> **About this exercise**:
Use the passage about the narrator's college years to answer these questions.
(a) Which team had beaten Oglethorpe University in the quarter finals of the national tournament the year before?
(b) Why did the narrator start in actuarial science?
(c) From which firm was the professor of the experimental accounting course on loan?

I started college at Oglethorpe University, which at that point had a wonderful basketball program. They'd lost the year before in the quarter finals of the national tournament to Southern Illinois who had a wonderful team, and had an all pro who was playing point guard for them at the time. I stepped into that environment, and found out how high I couldn't jump, and how quick I was not. Had a lot of disappointment to deal with that first year, transferred to Georgia State a year later figuring that I had better get an education if I wasn't going to be able to be the professional athlete that I had aspired to be.

Started in actuarial science, because I thought actuaries made a lot of money, and found out that they made a lot of money for good reason. You had to be really really good at mathematics to do well there, and found out I was studying till 2:00 or 3:00 in the morning and going to class, and listening to people who had done the homework that I had spent all night doing, they had done while they were playing bridge. It struck me I was going to have to compete with those people for the rest of my life, and that probably wasn't a real good place to be. I decided I'd better get somewhere else. Tried management for a while, and that just seemed like common sense.

Took one accounting course, hated it. Just hated, and actually got into accounting because I hated it so much. It's just ... If that makes sense, there was a ... They had an experimental course that they were offering as the second basic course in accounting, and I thought anything had to be better than the first course I had been through. They had a professor who was on loan from Arthur Andersen, that was a partner of Arthur Andersen. He ended up as a head of the quantitative methods department at Georgia State, and he taught the accounting course in an entirely different way. It was business games, and gaming theory, and lots of interesting notions.

> **Study material**:
DFT results

Within r²SCAN+rVV10, Sc-substituted m-phase Hf0.5Zr0.5O2 (P21/c) with a Sc cation fraction of 18.8% and a compensating O-vacancy fraction of 4.69% (stress-free, one quasi-random Hf13Zr13Sc6O61 cell) is found to have an average Bader charge of Sc of 2.11 e, an average Bader charge of Hf of 2.71 e, an average Bader charge of Zr of 2.67 e and an average Bader charge of O of -1.35 e.
the gas-phase dissociative electron attachment e⁻ + Hf(SMe)4 → Hf(SMe)3⁻ + SMe was studied in B2GP-PLYP-D3(BJ)//ωB97X-D3(BJ) (remark: not checked against measurements; a ground state's spin is unsure), where its thermochemical threshold at 0 K equals 3.39 eV.
Within r²SCAN + T-matrix and Boltzmann transport, an As_Al center in corundum (alumina) (neutral, 1e20 defects/cm³, averaged over directions) (remark: this method missed its lab check) is found to have a κ_lat at 300 K with the defects modeled as pure mass disorder of 33.8 W m⁻¹ K⁻¹ and a lattice thermal conductivity κ_L at 300 K including only the force-constant perturbation of the defect of 33.4 W m⁻¹ K⁻¹.
Within ωB97M-V/SMD//B3LYP-D4, the third intermediate in the aqueous cleavage of the Si-O bond of SiF3-OSi(CH3)3 (a cluster model of a silylated oxide or low-k film) by HF with H3O⁺ (3 further explicit waters, etchant at 1 mol/L, its parts already together, associative path; at this point: adduct) is found to have a Wiberg bond order between the central Si and the leaving O of 0.43, an intrinsic atomic orbital partial charge on the central silicon atom of 2.00 e and an IAO charge q(O) of the leaving atom of -0.81 e.
Within DFT-LDA, Ga-substituted m-phase ZrO2 (P21/c) with a Ga cation fraction of 6.25% and a compensating O-vacancy fraction of 1.56% (clamped to the polar phase's (111) plane at +3% biaxial strain, in its own lowest orientation, one quasi-random Zr30Ga2O63 cell) (remark: not checked against measurements) is found to have an average clamped static dielectric constant of 22.1, an out-of-plane static permittivity at fixed strain, long axis about 55° and twofold axis about 55° from the film normal, with the normal inside the obtuse monoclinic angle of 21.8, an average ion-clamped dielectric constant ε_∞ of 5.37, a smallest principal static relative permittivity, strain-clamped of 19.4, an intermediate principal static dielectric constant (strain-clamped) of 21.7 and a maximum principal value of the clamped static dielectric tensor (constant strain) of 25.2.
Within r²SCAN, an O atom (bonded to 1 In, 1 Ga and 2 Zn; 3.32 Å from the defect) at an O vacancy holding one H (charge -1; as H on metal; the missing O was bonded to 1 In, 1 Ga and 1 Zn; nearest metals Ga at 1.8 Å, Zn at 2.1 Å, In at 2.6 Å, Zn at 2.7 Å and Zn at 3.3 Å) in InGaZnO4 with an amorphous structure (remark: not checked against measurements; a learned potential made the glass; it may ionize in a larger cell; metals trap two of the electrons, and in HSE06 such forms are almost never as stable as charge +1; includes a lasting rearrangement of the glass; without the cell's charged background, about 0.2 eV higher per unit of positive charge; with the core hole its sign may differ) is found to have an initial-state O 1s core-level binding energy shift relative to the O average in the defect-free film of 0.09 eV and an initial-state oxygen 1s core-electron binding energy minus that of the same atom without the defect of 0.30 eV.
Within GGA-PBEsol, Au on Ir's site at the 1/2⟨110⟩ edge dislocation in Ir (Fm-3m) (Burgers vector 1/2⟨110⟩, line along ⟨112⟩, glide plane (111), one defect per 9.4 Å of line) is found to have a shortest interatomic distance to Au in the bulk crystal of 2.75 Å and a Löwdin charge of Au in the bulk of 0.54 e.
the intermediate in the aqueous cleavage of the Si-N bond of SiH(OH)2-NHSiH3 (a cluster model of silicon nitride) by HF with H3O⁺ (3 further explicit waters, etchant at 1 mol/L, its parts already together, associative path; at this point: adduct) was studied in B3LYP-D4/C-PCM, where its Si–N distance to the leaving group equals 2.013 Å, its new Si–F bond length equals 1.702 Å and its entering group–reaction centre–leaving group bond angle equals 180 degrees.
Within RPBE on r²SCAN geometries, the recoil ejection of SiH from the surface of pristine Si(100) in the p(2×2) buckled-dimer reconstruction after an uptake of 3.4 H atoms nm⁻² (kick along the outward normal to the group SiH as a whole, which has 3 Si-Si bonds to the surface and whose Si lies 1.39 Å below the highest atom, 1.18 nm² cell at 0 K) (remark: the same calculation in r2SCAN missed its lab check on differences between elements' cohesive energies) is found to have an unrelaxed removal energy of neutral SiH (all atoms fixed) of 6.24 eV.
Within r²SCAN+rVV10, an m-ZrO2 (001) slab in vacuum (P21/c, 6 cation layers) (with 3 H2O taken up on each face per 27 Å² cell) (remark: not checked against measurements; some molecules are loosely bound and turn easily; sensitive to the arrangement of H) is found to have an effective coordination number CN_eff for cation plane 1, starting from the termination with the higher vacuum level of 6.6, an effective coordination number CN_eff for cation plane 2, starting from the termination with the higher vacuum level of 6.7, an effective coordination number CN_eff for cation plane 3, starting from the termination with the higher vacuum level of 6.7, an effective coordination number CN_eff for cation plane 4, starting from the termination with the higher vacuum level of 6.8, an effective coordination number CN_eff for cation plane 5, starting from the termination with the higher vacuum level of 6.7 and an effective coordination number CN_eff for cation plane 6, starting from the termination with the higher vacuum level of 7.1.
Within a collision-limit estimate on ωB97M(2)//PBE0-D3(BJ) with Lindemann falloff, the gas-phase reaction ScCl3 → ScCl2 + Cl (remark: not checked against measurements) is found to have a log₁₀ k_ub (s⁻¹), upper bound at T = 300 °C and p(N2) = 100 Pa of -30.8.
Within r²SCAN+rVV10, the reaction HfCpCl3 → Hf(C5H5)Cl2* + Cl* (HfCpCl3 = trichloro(cyclopentadienyl)hafnium) on amorphous HfO2 surface bearing 6.7 OH groups per nm² (1.19 nm² cell) (remark: not checked against measurements; one patch of a glass that a learned potential made) is found to have an E(adsorbed products) − E(separated reactants) of -2.12 eV.
electron-impact cracking of C(OH)2 gas to C(OH)⁺ + OH + 2e⁻ was studied in r²SCAN-D4//ωB97X-D3(BJ) (remark: not checked against measurements), where its thermochemical threshold at 0 K equals 12.76 eV.
non-polar orthorhombic (Pbcn) Hf0.5Zr0.5O2 with Sc on 12.5% of the cation sites and Ta on 12.5% of the cation sites (stress-free, one quasi-random Hf12Zr12Sc4Ta4O64 cell) was studied in GGA-PBEsol (remark: not checked against measurements), where its smallest pseudocubic lattice constant equals 4.900 Å, its intermediate pseudocubic lattice parameter equals 5.187 Å and its longest pseudocubic lattice constant equals 5.699 Å.
Within r²SCAN+rVV10//rev-vdW-DF2, cyclo[CH2CH2CH2CH2CHCH] adsorbed on W(110) (remark: the same calculation in rev-vdW-DF2 missed its lab check on binding energies) is found to have an adsorption free energy in the harmonic approximation at 200 °C and 10 Pa of -0.98 eV, an adsorption free energy in the harmonic approximation at 300 °C and 10 Pa of -0.70 eV and an adsorption free energy in the harmonic approximation at 400 °C and 10 Pa of -0.43 eV.
the gas-phase reaction Al(iBu)Cl2 → AlHCl2 + Me2C=CH2 was studied in PBE0-D3(BJ), where its magnitude of the imaginary frequency at the transition state equals 652 cm-1, its length of the C-H bond being cleaved at the first-order saddle point equals 1.732 Å, its length of the Al-C bond being cleaved at the first-order saddle point equals 2.044 Å and its forming Al-H bond length in the transition state equals 1.654 Å.
F migration by the interstitial mechanism in WN (Pm-3m) (at rest F takes a site of N and pushes that atom out) was studied in r²SCAN (remark: not checked against measurements; the lowest interstitial has a host atom off its site, which may take a high barrier to reach; in the undisturbed crystal it would dissolve less, bind to vacancies much more strongly and perhaps move faster; a lower path may have been missed; reaching this path from the most stable site may cost more), where its E_m (3D diffusion, without ZPE) equals 4.68 eV and its activation barrier for 3D migration including zero-point vibrational energy equals 4.71 eV.
An O atom (bonded to 2 In and 2 Zn; 3.33 Å from the defect) at an O vacancy holding one H (charge -1; as H on metal; the missing O was bonded to 4 Zn; nearest metals Zn at 1.3 Å, Zn at 1.7 Å, Zn at 1.7 Å, Zn at 2.8 Å and In at 3.3 Å) in indium zinc oxide (amorphous, 1 In per 3 Zn) was studied in HSE06 on r²SCAN geometries (remark: such values missed their lab check; a learned potential made the glass; it may ionize in a larger cell; metals trap two of the electrons, and in HSE06 such forms are almost never as stable as charge +1; includes a lasting rearrangement of the glass), where its ¹⁷O QCC (C_Q) equals 2.16 MHz.
the reaction Mo(NH2)(CO)2* → Mo(NH2)(CO)* + CO* on Mo/N-terminated β-Mo2N(001) was studied in r²SCAN+rVV10//rev-vdW-DF2 (remark: this method puts whole depositions too far uphill; the surface itself rearranges), where its reaction energy at infinite separation of the adsorbed species equals 0.49 eV.
Within r²SCAN+rVV10//rev-vdW-DF2, CH2CCHC(CH2)OH adsorbed on Si-terminated PtSi(011) (axes b < a < c) (remark: the same calculation in rev-vdW-DF2 missed its lab check) is found to have an E_ad (negative = bound) of -3.46 eV and an E_f [CH4(g)/H2O(g)/H2(g) reference] of 5.16 eV.
The recoil ejection of Si(OH)2 from the surface of α-quartz SiO2(0001) with 9.7 geminal silanols per nm² (kick along the outward normal to the group Si(OH)2 as a whole, which has 2 Si-O bonds to the surface and whose Si lies 1.00 Å below the highest atom, 1.44 nm² cell at 0 K, one trajectory after a recoil of 17.04 eV) was studied in r²SCAN molecular dynamics (remark: may be off, as the trajectory didn't conserve energy well), where its upward displacement of the Si(OH)2 after 7.45 fs equals 0.530 Å, its upward displacement of the Si(OH)2 after 16.48 fs equals 1.07 Å, its upward displacement of the Si(OH)2 after 26.6 fs equals 1.54 Å, its upward displacement of the Si(OH)2 after 42.45 fs equals 2.01 Å, its upward displacement of the Si(OH)2 after 72.28 fs equals 2.51 Å and its upward displacement of the Si(OH)2 after 119.58 fs equals 3.01 Å.
Within r²SCAN+rVV10, HI adsorbed on the clean NiAl(110) surface (coverage 1.08 per nm², intact) (remark: at best metastable, as a reacted form is lower in r2SCAN+rVV10) is found to have an adsorbate charge state from Bader charge analysis (net charge, electron gain negative) of -0.18 e and a Φ(with adsorbate) − Φ(without adsorbate) of 0.38 eV.
the sublimation Al2(C2H6NO)2(Et)4(s) → Al2(C2H6NO)2(Et)4(g) (C2H6NO has SMILES NCC[O-]) (molecular crystal, space group P21/c, 2 formula units per primitive cell) was studied in r²SCAN+rVV10//rev-vdW-DF2 (remark: the same calculation in rev-vdW-DF2 missed its lab check on differences between like compounds), where its static energy of sublimation ΔE_sub, phonons and molecular vibrations excluded equals 162.4 kJ/mol and its ΔH_subl at T = 298 K equals 157.8 kJ/mol.
Within r²SCAN+rVV10, the reaction Hf(NEtMe)4 → Hf(NEtMe)3* + NEtMe* (Hf(NEtMe)4 = tetrakis(ethylmethylamido)hafnium) on clean (0001) facet of Ru (1.01 nm² cell) (remark: crowded by its periodic images) is found to have a partial charge of the reacting Ru atom at the transition state from Bader analysis of -0.12 e, a partial charge of the reacting Hf atom at the transition state from Bader analysis of 2.22 e and a partial charge of the reacting N atom at the transition state from Bader analysis of -1.13 e.
A Zn atom (bonded to 4 O; 3.09 Å from the defect) at an O vacancy holding two H (charge +2; as one H on metal and a hydroxyl; the missing O was bonded to 3 In; nearest metals In at 2.0 Å, In at 2.2 Å, In at 2.2 Å, Ga at 3.0 Å and Zn at 3.1 Å) in In-Ga-Zn oxide (amorphous, 4:2:3 metal atomic ratio) was studied in HSE06 on r²SCAN geometries (remark: such values missed their lab check; a learned potential made the glass), where its QCC C_Q for Zn-67 equals 21.3 MHz.
Within RPBE + Boltzmann transport, NbAu2 (P6/mmm) (remark: the same calculation in r2SCAN missed its lab check; the lattice has imaginary phonons at 295 K in one or more functionals) is found to have an electron mean free path in the a direction at 295 K, as the ρλ product over the electron-phonon resistivity of 9.77 nm, a λ_c at 295 K, electron mean free path from (ρλ)_c/ρ_ph,c of 6.02 nm, a λ_e along a (current-weighted, T = 295 K) of 10.4 nm and a current-weighted average electronic mean free path in the c direction at 295 K of 7.40 nm.
HfO2 (Pca2₁) doped with Ce at 6.25% of the cation sublattice ((111) film at +3% biaxial strain, one quasi-random Hf30Ce2O64 cell, uniform polarization reversal through the tetragonal structure) was studied in GGA-PBEsol (remark: the same calculation in r2SCAN+rVV10 missed its lab check; the tetragonal structure is distorted; real films switch at far lower fields), where its intrinsic E_c from the steepest slope of the path (forward) equals 6.7 MV/cm and its theoretical intrinsic coercivity from the steepest slope of the polarization-reversal path, backward equals 23.6 MV/cm.
polar orthorhombic (Pca21) Hf0.5Zr0.5O2 ((111) film at 0% biaxial strain, one quasi-random Hf16Zr16O64 cell) was studied in r²SCAN+rVV10, where its cell volume per cation equals 33.50 Å3, its average polar anion displacement relative to the fluorite structure equals 0.288 Å and its mean in-plane stress (tensile positive) equals 0.1 GPa.
Within RPBE on rescaled rev-vdW-DF2 geometries, atomic F on the Al/Rh-terminated RhAl(110) surface (1.3 F atoms/nm², most stable site) (remark: the same calculation in rev-vdW-DF2 missed its lab check on pure metals; has an imaginary mode, so a lower structure may lie near) is found to have an adsorption energy (F taken from gaseous HF minus ½ H2, negative if exothermic) of -0.74 eV.
(cyclopentadienyl)tris(dimethylamido)hafnium adsorbed on a full inhibitor layer of 1-hexyne (bound by BuCCH → C6H9* + ½ H2; 6.1 per nm²), less one molecule per cell, on clean (111) facet of Cu (1.48 nm² cell) was studied in r²SCAN+rVV10 (remark: not checked against measurements), where its molecular adsorption energy (negative if bound) equals -0.66 eV.
The silicon recoil atom in ordered Si0.5Ge0.5 (F-43m) (bonded to 4 Ge, 144-atom cell at 0 K, kicked along [0.34 0.92 -1], 49° from pointing at a bonded neighbour, on a line that passes 1.0 Å from the Si atom 3.8 Å ahead, one trajectory after a recoil of 10.9 eV) was studied in r²SCAN molecular dynamics, where its elapsed time t at peak PE equals 157.0 fs, its distance between the recoiling atom and its original site at the time of maximum PE equals 4.85 Å, its d_min(Ge–Ge) reached in the cell equals 2.81 Å, its d_min(Ge–Si) reached in the cell equals 1.98 Å and its d_min(Si–Si) reached in the cell equals 2.32 Å.
the formation of CH3C(CH3)N* and CH3* from (CH3)3CN* on (10-11)-oriented hexagonal MoSi2 with a terminating Si layer was studied in rev-vdW-DF2 (remark: this method missed its lab check), where its reaction barrier measured from the adsorbed reactant equals 2.04 eV.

> **Answer**:
(a) Southern Illinois.
(b) The narrator thought actuaries made a lot of money.
(c) The professor was on loan from Arthur Andersen.